Task requirements >> Using the discussion of Turing completeness and Dhall, explain in one to three sentences why simplifying a configuration file helps when somebody objects to the import of the remote `replicate` function.

Extract to read >>
============

More commonly called a DSL. See: Varnish's configuration language, which is also not Turing-complete: https://varnish-cache.org/docs/3.0/tutorial/vcl.html


I understand that Turing completeness is not always a desirable quality for your programming language of choice, but since it is a rather obscure thing for those of us who haven't studied CS, when is a non-turing-complete language a favorable choice compared to a more traditional turing complete one?


Here's a practical example of why it's beneficial to not be Turing complete. In Dhall, you can normalize programs, even if they are functions. For example, the interpreter can automatically simplify this Dhall function:

        let replicate = https://ipfs.io/ipfs/QmQ8w5PLcsNz56dMvRtq54vbuPe9cNnCCUXAQp6xLc6Ccx/Prelude/List/replicate

    in  let exclaim = λ(t : Text) → t ++ "!"

    in  λ(x : Text) → replicate +3 Text (exclaim x)
... to this one:

    λ(x : Text) → [x ++ "!", x ++ "!", x ++ "!"]
... even though we haven't applied the function to any arguments yet. You can't perform this sort of simplification (in general) if the language is Turing-complete

This sort of automatic simplification comes in handy a lot when authoring configuration files. For example, if somebody objects to the import of the remote `replicate` function, you can just simplify the file and (voila!) all the imports are gone because they've all been inlined and reduced. Similarly, if somebody objects to excessive use of abstraction and functions you can similarly simplify them to remove all indirection


This is inlining a function and unrolling a loop. It's done in many languages, no?

More generally, many automatic refactorings are not entirely safe but we do them anyway, assuming that the code will terminate (since intentional infinite loops are rare) and relying on tests and human reviewers to check for mistakes.

Depending on the program, substituting equals for equals might have to be rolled back for performance reasons; computing a mathematically equal value is no guarantee.


> assuming that the code will terminate (since intentional infinite loops are rare) and relying on tests and human reviewers to check for mistakes.

This is a pretty labor-intensive, mechanical guarantee. If I had to run config changes through code review (like SBT configs, for example), then that slows down velocity considerably. Having a language for your config offer these guarantees means that any committer can safely make edits, without having to go through process.

============

Material provided >>

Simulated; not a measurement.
{"material": "Cd on GaN(0001)", "family": "contacts to nitride semiconductors", "design": {"semiconductor": "GaN", "face": "(0001)", "contact": "Cd"}, "name": "Cd on GaN(0001)", "semiconductor": "GaN", "semiconductor_face": "(0001)", "contact": "Cd", "contact_structure": "hcp", "contact_space_group": "P6_3/mmc", "spin": "none, so any magnetic order is left out", "terminating_element": null, "segregated_element": null, "method": "Periodic cells of alternating semiconductor and contact, each with two interfaces and its own orientation of the contact, which takes the strain. The learned potential PET-MAD chose each cell's endings and arrangement. Our DFT code then relaxed all but the semiconductor's middle in r²SCAN (PAW, 480 eV). A barrier joins r²SCAN's Fermi level to the bulk's HSE06 band edges through the electrostatic potential in that middle, with spin–orbit coupling in the valence edge. It is the named face's, and the interface energy is the mean of that face's and the opposite one's. The interface energy is against the bulk semiconductor and the strained contact, whose strain energy is the learned potential's, at the chemical potentials given, which are in the middle of any range that is left free, and against the pure element for any added atoms. That with no reservoir has each cell at the potentials that favour it least, of those that the two crystals allow. A relaxation has settled once its forces are under 0.12 eV/Å and the next step promises under 0.03 eV, or once they are under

============

Task response >> Simplifying the file makes all the imports disappear, because they have all been inlined and reduced. The import that somebody objected to is therefore no longer in the file.